Mink Snopes remembers these men near the end of The Mansion, when he recalls the "New Orleans-bound passenger train" that he had seen "thirty-eight or forty-years ago" at the station in Jefferson and the "uppity impudent" Negro porters and Negro waiters he could see through the windows of the cars (445). Using a term that seems reserved for blacks in the Jim Crow South, Mink thinks of them as "uppity" on principle - presumably because they are on the train and he is not.

Unnamed Negro Railroad Fireman

Mink sees the fireman "crouched dim and high above the hissing steam" beside the engineer as a night train pulls into the Jefferson station in The Mansion (39). In this context, the 'fireman' is a man who keeps train's boiler hot by shoveling coal into its firebox. The text itself provides no further information him, but given the historical patterns of the segregated South and the 'firemen' who appear elsewhere in Faulkner's fictions, it seems safe to assume the man Mink sees is a Negro.

Unnamed Negro Principal

The principal of Jefferson's Negro school in The Mansion is a "college-bred man" and, according to Gavin Stevens, a person "of intelligence and devotion too" (247). In his role as narrator of Chapter 9, Charles Mallison seconds Gavin's words, describing the principal as an "intelligent dedicated man with [a] composed and tragic face" (248). Along with the school's "senior woman teacher," he tries to explain to Linda Snopes Kohl why her plan to improve education for blacks is misguided (247).
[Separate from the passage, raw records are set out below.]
First-principles data

compound	symmetry	system	method	remark	result
hydroxylated monoclinic HfO2(-111), with 2.3 terminal OH and 2.3 bridging OH per nm²	-	N atom (bonded to 2 C and Si, and to Hf of the surface) of intact adsorbed SiMe2(NMe2)2, coverage 0.76 per nm²	PBEsol ΔSCF on r2SCAN+rVV10 geometries	its lab check passed, but had no case like this	nitrogen 1s ionisation energy referred to the adsorbate-free surface's vacuum level after calibration against a single measured line 404.17 eV
Zr(MeCp)2Me(OMe) adsorbed on hydroxylated α-Al2O3(0001), with 15.3 bridging OH per nm²	-	coverage 0.73 per nm², intact	r2SCAN+rVV10	-	Bader charge on the adsorbate (net, positive for electron loss) 0.01 e; adsorption-induced vacuum level shift 0.13 eV
β-Ga$_2$O$_3$:Nb (C2/m) with [Nb] = 3.2×10²¹ cm⁻³ (8.33% of the Ga sites)	-	periodically repeated neutral dopants, site with 6 O neighbors and point symmetry m, r2SCAN lattice constants of the pristine host, no SOC	LAK on r2SCAN geometries	the same calculation in HSE06 missed its lab check; dopant states pin the Fermi level, so the carrier count is an estimate	calculated ΔE$_g$ on doping (host-like band edges) 0.361 eV
wurtzite cadmium sulfide	P6$_3$mc, hexagonal	$\mathrm{Ga_{Cd}}$ defect	HSE06	this method missed its lab check	max. stable charge state q 1 e; lower limit of the stable charge states 0.00 e
Cu2O(100) with 5.6 bridging OH per nm² (a model of copper's native oxide)	-	reaction C5H7O2* + H2O → Hacac + OH* at a full inhibitor layer of acetylacetone (enol) (bound by Hacac + OH* → C5H7O2* + H2O; 2.8 per nm²), 1.43 nm² cell, gas at 10 Pa	transition-state theory on r2SCAN+rVV10	this method missed its lab check on layers' densities and losses; a higher saddle may lie on the way; the saddle covers only part of the step; the top comes before the co-reactant splits	Arrhenius activation energy of the surface reaction starting from the adsorbed state at 250 °C 0.80 eV; log10 of the first-order pre-exponential factor for reaction of the adsorbed species in s⁻¹ at 250 °C 12.5; log10 of the surface reaction rate constant relative to the adsorbed state, k in s⁻¹, T = 250 °C 4.9; log10 of the reverse rate constant in s⁻¹ at 250 °C 5.7; log10 of the probability of reaction per gas-surface collision at 250 °C -7.2
gaseous Ru(OMe)2	-	name: dimethoxoruthenium	binary-encounter-Bethe (BEB) theory on Hartree-Fock orbitals with an ωB97M-V threshold	not checked against measurements; Hartree-Fock's electronic state may differ from DFT's	k$_{iz}$ (Maxwellian, T$_e$ = 2 eV) 3e-16 m³/s; k$_{iz}$ (Maxwellian, T$_e$ = 3 eV) 2.4e-15 m³/s; k$_{iz}$ (Maxwellian, T$_e$ = 5 eV) 1.6e-14 m³/s; k$_{iz}$ (Maxwellian, T$_e$ = 10 eV) 8.5e-14 m³/s
2H-tungsten diselenide	P6$_3$/mmc, hexagonal	$\mathrm{N_{Se}}$-$\mathrm{H_{i}}$, 2H polytype, at the measured lattice, charge 0, C3v symmetry, local vibrational mode: the highest of 5, mainly a stretch of N-H	PBEsol	-	ν$_{harm}$ 3362 cm⁻¹
the gas-phase reaction SiH2Me2 + HF → SiHMe2F + H2	-	-	transition-state theory on CCSD(T)//PBE0-D3(BJ)	not checked against measurements; the barrier from the reactants' complex may be much higher	lg(k′/s⁻¹) at 200 °C and 100 Pa coreactant partial pressure, pseudo-first-order -10.9; lg(k′/s⁻¹) at 300 °C and 100 Pa coreactant partial pressure, pseudo-first-order -8.5; lg(k′/s⁻¹) at 400 °C and 100 Pa coreactant partial pressure, pseudo-first-order -6.7
CH$_3$NH$_2$* dissociation to CH$_3$NH* + H* over Si-terminated TiSi(210) (lattice constants b < c < a)	-	-	rev-vdW-DF2	this method missed its lab check	activation energy from the adsorbed reactant 1.19 eV; apparent activation energy relative to the gas-phase reactant -0.19 eV
wurtzite ZnO	P63mc	Ag on Zn's site next to interstitial Zn, charge +1, atom: Zn with 4 O at 1.88 to 2.07 Å, 1 Ag at 2.40 Å and 3 Zn at 2.61 to 2.70 Å, part of the defect	PBEsol ΔSCF on r2SCAN geometries	such values missed their lab check, which had only other elements	ΔE$_B$(Zn 2p) relative to the perfect crystal 1.03 eV
the aqueous cleavage of the Ga-As bond of Ga(OH)2(H2O)-AsH2 (a cluster model of GaAs) by water	-	6 further explicit waters, in pure water, hydrolysis	LC-ωPBE-D3(BJ)/SMD//B3LYP-D4	this method missed its lab check; in ωB97M-V/SMD it lies below a neighboring minimum, so is no barrier from that side; includes the metal's uptake of water; the metal may hold too few waters	ΔG of TS2 vs. separated reactants (Ga–As cleavage, 25 °C) -0.9 kJ mol⁻¹
Si(100)-(2×1)-H with singly H-terminated dimer atoms	-	reaction Si-H* + Si(nPr)Cl3 → Si-Si(nPr)Cl2* + HCl (ligand exchange on a hydrogen-ended surface), 1.18 nm² surface cell	transition-state theory on r2SCAN+rVV10	not checked against measurements; another reaction may be faster	lg(r/s⁻¹) per free surface site, gas → TS, 1 Torr, 100 °C -20.3; lg(r/s⁻¹) per free surface site, gas → TS, 1 Torr, 200 °C -16.0; lg(r/s⁻¹) per free surface site, gas → TS, 1 Torr, 300 °C -13.1; lg(r/s⁻¹) per free surface site, gas → TS, 1 Torr, 400 °C -11.1; lg(k/s⁻¹), adsorbed state → TS, at 100 °C -11.8; lg(k/s⁻¹), adsorbed state → TS, at 200 °C -6.7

Unnamed Negro Cotton Pickers 2

This group consists of the "girls" and "young men" - "probably the neighbors swapping the work" - who are helping to pick the unnamed Negro farmer's cotton in The Mansion (438).

Unnamed Children of Negro Cotton Farmer

The cotton farmer with whom Mink briefly stays in The Mansion has five children between the ages of "five or six and twelve" (438). All five work with their parents picking cotton. Only one is individuated by the narrative: the "oldest girl" (440), who is the "twelve-year-old" and who helps her mother prepare supper (441).

Unnamed Negro Wife of Cotton Farmer

The wife of the cotton farmer in The Mansion works with him and the whole family picking cotton, and then, with her daughter, she prepares supper according to the etiquette of Jim Crow - that is, first she serves the meal for Mink Snopes to eat alone, and then "the meal for the family" (440).

Unnamed Negro Cotton Farmer

In The Mansion this cotton farmer allows Mink to work and stay the night at his place. As a Negro he expresses himself carefully when talking with the white Mink, but he clearly has doubts about the story Mink has told him about himself.

Unnamed Negro Carriage Driver 4

In The Mansion this "Negro coachman" drives the young Melisandre Backus "in a victoria" (217). (This revises the way Faulkner represented Melisandre and her father's life in "Knight's Gambit"; there, although he's a planter, Mr. Backus uses a "barefoot" field hand rather than a domestic servant to drive his daughter, and a 'victoria' carriage is much more elegant than anything Backus would own, 245.)

Jakeleg Wattman

In The Mansion Wattleg is a moonshiner who sells his whisky out of a "little unpainted store" near Wylie's Crossing that he can take apart and move to avoid the law (244).

Unnamed Negro at Jakeleg Wattman's

In The Mansion the Negro who works for Jakeleg Wattman fetching liquor bottles to the customers wears "the flopping hip boots Jakeleg had worn last year" (245).